A big step up from her last few projects, Dolly Parton’s Blue Smoke is her most balanced album since Backwoods Barbie. While it lacks cohesion due to so many different styles being used, there’s a solid entry from every kind of Dolly – country Dolly, pop Dolly, mountain Dolly, gospel Dolly, duet-with-fellow-legend Dolly. While it isn’t likely to be anyone’s favorite Dolly Parton album because of this, it’s also unlikely that any fan of hers won’t find something here that reminds them of why they became a fan in the first place.

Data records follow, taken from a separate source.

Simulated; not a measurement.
{"formula": "In8SbAs7", "space_group": "F-43m", "property": "a calculation that gave no result", "of": {"calculation": "the Boltzmann equation for a metal", "settings": {"spin-orbit": false, "functional": "r2SCAN"}}, "method": {"name": "An attempt at harmonic phonons and their coupling to the electrons by linear response in r²SCAN, without spin–orbit coupling, and then at the Boltzmann equation", "program": "dft"}, "caution": "The crystal's structure or ground state is in some doubt; see the notes after the results.", "structure": {"cell": {"a": 12.278}, "sites": [["In", "16e", 0.1295, 0.1295, 0.1295], ["In", "16e", 0.6247, 0.6247, 0.6247], ["Sb", "4a", 0, 0, 0], ["As", "4b", 0.5, 0.5, 0.5], ["As", "24g", 0.5005, 0.25, 0.25]], "relaxed_in": "r²SCAN+rVV10", "starting_structure": "an ordered model of a disordered alloy, made by putting other elements into a structure from the Materials Project or the Crystallography Open Database and relaxing it with the learned potential PET-OMat"}, "ground_state": {"method": "r²SCAN+rVV10", "program": "dft", "energy_above_hull_meV_per_atom": 12, "magnetic_order": "none"}, "notes_on_the_results": {"notes": ["No value is given. The calculation couldn't be completed. There were 2 runs, in which the phonons' mesh, the k-points and the Fermi surface's mesh stood for supercells of the following widths. At 12, 37 and 99 Å, the run couldn't be completed. The run at 17, 35 and 105 Å was the last, and gave no result either. For the linear response, the crystal was first relaxed again in r²SCAN, where its volume is 1.4% larger. The second relaxation and the linear response have no dispersion forces.", "The remaining notes are on the crystal's structure and ground state.", "The ground state's bands, in r²SCAN+rVV10, touch or overlap only slightly, and that functional can close a real gap."]}, "run_times": {"this_calculation": ["r²SCAN single point, 2 runs (16 atoms): 13 s (3×3×3 k-mesh) and 29 s (6×6×6 k-mesh) on 4 vCPUs (AMD EPYC).", "r²SCAN relaxation (16 atoms, 5×5×5 k-mesh, 4 steps): 14 s on 16 vCPUs (AMD EPYC).", "r²SCAN DFPT electron–phonon coupling with its ground state, Boltzmann resistivity and Eliashberg equations, stopped by an error, 2 runs (16 atoms): 74 min (4×4×4 k-mesh, 2×2×2 q-mesh) and 86 min (108 k-points, 4-point q-mesh) on 60 vCPUs (Intel Xeon).", "Together these used 160 vCPU-hours."]}}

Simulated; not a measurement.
{"formula": "Sc8As4S3", "space_group": "C2/m", "property": "electric field gradients and quadrupole couplings", "method": {"name": "r²SCAN", "program": "dft", "known_error": "In our tests on 74 crystals, 83 quadrupole couplings of various elements lay typically 10% from the measured ones, and within 25% four times in five, though small ones can be far off."}, "notes": ["The gradients are for atoms at rest. Vzz is the tensor's principal value of largest size. A coupling is the size of eQVzz/h, for the isotope's tabulated quadrupole moment Q (Stone, IAEA, INDC(NDS)-0833, 2021). A site's number counts its element's sites in the structure's order."], "caution": "Some of these results are doubtful; see the notes after them.", "values": {"sites": {"Sc1": {"Vzz_1e21_V_per_m2": -2.49, "asymmetry": 0.54, "isotope": "45Sc", "quadrupole_coupling_size_MHz": 13.2, "highest_NQR_line_MHz": 2.75}, "Sc2": {"Vzz_1e21_V_per_m2": 2.09, "asymmetry": 1.0, "isotope": "45Sc", "quadrupole_coupling_size_MHz": 11.1, "highest_NQR_line_MHz": 2.13}, "Sc3": {"Vzz_1e21_V_per_m2": 1.26, "asymmetry": 0.48, "isotope": "45Sc", "quadrupole_coupling_size_MHz": 6.69, "highest_NQR_line_MHz": 1.4}, "Sc4": {"Vzz_1e21_V_per_m2": -1.8, "asymmetry": 0.52, "isotope": "45Sc", "quadrupole_coupling_size_MHz": 9.57, "highest_NQR_line_MHz": 1.99}, "As1": {"Vzz_1e21_V_per_m2": -0.28, "asymmetry": 0.03, "Vzz_axis": "at 32° to its shortest bond (to Sc)", "isotope": "75As", "quadrupole_coupling_size_MHz": 2.14, "highest_NQR_line_MHz": 1.07}, "As2": {"Vzz_1e21_V_per_m2": 1.91, "asymmetry": 0.08, "Vzz_axis": "along c", "isotope": "75As", "quadrupole_coupling_size_MHz": 14.4, "highest_NQR_line_MHz": 7.2}, "As3": {"Vzz_1e21_V_per_m2": -1.5, "asymmetry": 0.83, "Vzz_axis": "at 43° to its shortest bond (to Sc)", "isotope": "75As", "quadrupole_coupling_size_MHz": 11.3, "highest_NQR_line_MHz": 6.26}, "S1": {"Vzz_1e21_V_per_m2": -0.86, "asymmetry": 0.64, "isotope": "33S", "quadrupole_coupling_size_MHz": 1.45, "highest_NQR_line_MHz": 0.773}, "S2": {"Vzz_1e21_V_per_m2": 0.95, "asymmetry": 0.77, "isotope": "33S", "quadrupole_coupling_size_MHz": 1.6, "highest_NQR_line_MHz": 0.875}}}, "structure": {"cell": {"a": 10.638, "b": 10.65, "c": 7.512, "beta": 134.74}, "sites": [["Sc", "4g", 0, 0.2493, 0], ["Sc", "4h", 0, 0.25, 0.5], ["Sc", "4i", 0.2456, 0, 0.4945], ["Sc", "4i", 0.2488, 0, 0.9966], ["As", "2a", 0, 0, 0], ["As", "2d", 0, 0.5, 0.5], ["As", "4e", 0.25, 0.25, 0], ["S", "2c", 0, 0, 0.5], ["S", "4f", 0.25, 0.25, 0.5]], "relaxed_in": "r²SCAN", "starting_structure": "a calculated one from the Alexandria database"}, "ground_state": {"method": "r²SCAN", "program": "dft", "energy_above_hull_meV_per_atom": 39, "magnetic_order": "none"}, "notes_on_the_results": {"notes": ["At As1, a coarser mesh of k-points changes the gradient by 15%.", "At As3, a coarser mesh of k-points changes the gradient by 8%.", "By Löwdin's projections, As1's p orbital along the axis of Vzz holds 1.38 electrons, and the two across it 1.38 each on average; As2's p orbital along the axis of Vzz holds 1.39 electrons, and the two across it 1.38 each on average; As3's p orbital along the axis of Vzz holds 1.39 electrons, and the two across it 1.40 each on average. These counts move charge from anions to cations, so they compare only between sites with like neighbours, and to about 0.03 electron. In our tests an imbalance of under 0.2 electron followed the gradient poorly.", "At Sc1, Sc2, Sc3, Sc4, S1 and S2, a coarser mesh of k-points may change the gradient by up to a quarter, or by 0.04 × 10²¹ V/m² where it is small.", "Where the asymmetry is near 1, Vzz's sign and axis say little."]}, "run_times": {"this_property": ["r²SCAN single point with electric field gradients, 2 runs (15 atoms): 18 s (300 k-points) and 30 s (576 k-points) on 16 vCPUs (AMD EPYC).", "r²SCAN single point (15 atoms, 300 k-points): 26 s on 16 vCPUs (AMD EPYC).", "Together these used 20 vCPU-minutes."]}}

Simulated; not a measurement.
{"formula": "MgMoO4", "space_group": "I4_1/amd", "property": "band gap under pressure", "method": {"name": "r²SCAN, from cells of slightly less and more volume with the shape and atoms relaxed, at 0 K", "program": "dft", "known_error": "In our tests of r²SCAN on nine mostly stiff crystals without moments, the gap's dE/d ln V was on average 1.0 eV from the measured one and its dE/dP 7 meV per GPa, though a soft crystal's error per GPa can be many times that."}, "notes": ["The remaining notes are on the crystal's structure and ground state.", "In a wide-gap oxide of Ti, V, Nb, Ta, Mo or W, the gap in r²SCAN is typically 0 to 15% below the measured edge of absorption, by our tests."], "caution": "Some of these results are doubtful; see the notes after them.", "values": {"gap_slope_with_pressure_meV_per_GPa": -7.4, "gap_slope_with_log_volume_eV": 0.72, "least_direct_gap_slope_with_log_volume_eV": 0.72, "hydrostatic_bulk_modulus_GPa": 96.9}, "structure": {"origin_choice": 2, "cell": {"a": 6.725, "c": 6.638}, "sites": [["Mg", "4a", 0, 0.75, 0.125], ["Mo", "4b", 0, 0.25, 0.375], ["O", "16h", 0, 0.0402, 0.2152]], "relaxed_in": "r²SCAN", "starting_structure": "a guess, made by putting other elements into a known structure and scaling its cell"}, "ground_state": {"method": "r²SCAN", "program": "dft", "energy_above_hull_meV_per_atom": 88, "band_gap_eV": 4.12, "magnetic_order": "none"}, "notes_on_the_results": {"notes": ["With 2% less and more volume (steps of 0.02 in ln V), and the shape and atoms relaxed, the pressure changes by +2.07 and −1.81 GPa, which is a bulk modulus of 96.9 GPa. Each 1% of volume changes a by 0.18% and c by 0.64%.", "The r²SCAN gap changes by −13 meV when squeezed and by +15 meV when stretched, so dE/d ln V is 0.72 eV and dE/dP is −7.4 meV per GPa.", "The gap stays direct, so the least direct gap has nearly the same slope.", "Its elastic constants didn't settle whether the structure is mechanically stable, and these results are for it with its symmetry kept.", "A slope of under 1 eV in the volume is within the method's error, so even its sign is unsure.", "The remaining notes are on the crystal's structure and ground state.", "The crystal lies 88 meV per atom above another structure of this formula, a measured one (COD 2300504) in space group C2/m."]}, "run_times": {"this_property": ["r²SCAN relaxation in a fixed cell, 7 runs (12 atoms, 256 k-points): from 5 s (1 step) to 10 s (4 steps) on 16 vCPUs (AMD EPYC), summing to 49 s.", "r²SCAN single point with band energies, 3 runs (12 atoms, 4×4×4 k-mesh, bands at 38 k-points): 9 to 10 s each on 4 vCPUs (AMD EPYC), summing to 28 s.", "Together these used 15 vCPU-minutes."]}}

For me, the best moments include: a countrified cover of “Don’t Think Twice”, which is better than any cover I’ve heard of this Bob Dylan classic; “Try”, an inspirational number that closes the set; and “Banks of the Ohio”, her haunting and sympathetic take on the old mountain standard. Fans who prefer her pop sound will get a kick out of her take on Bon Jovi’s “Lay Your Hands on Me,” while completists who missed her recent collaborations with Willie Nelson and Kenny Rogers will be happy that those are included here. For my money, that Rogers duet, “You Can’t Make Old Friends”, captures the grief over a lost friendship better than any song I’ve ever heard. It’s a potent theme that more songwriters should explore.
Standout Tracks: “Don’t Think Twice”, “Banks of the Ohio”, “You Can’t Make Old Friends” (with Kenny Rogers)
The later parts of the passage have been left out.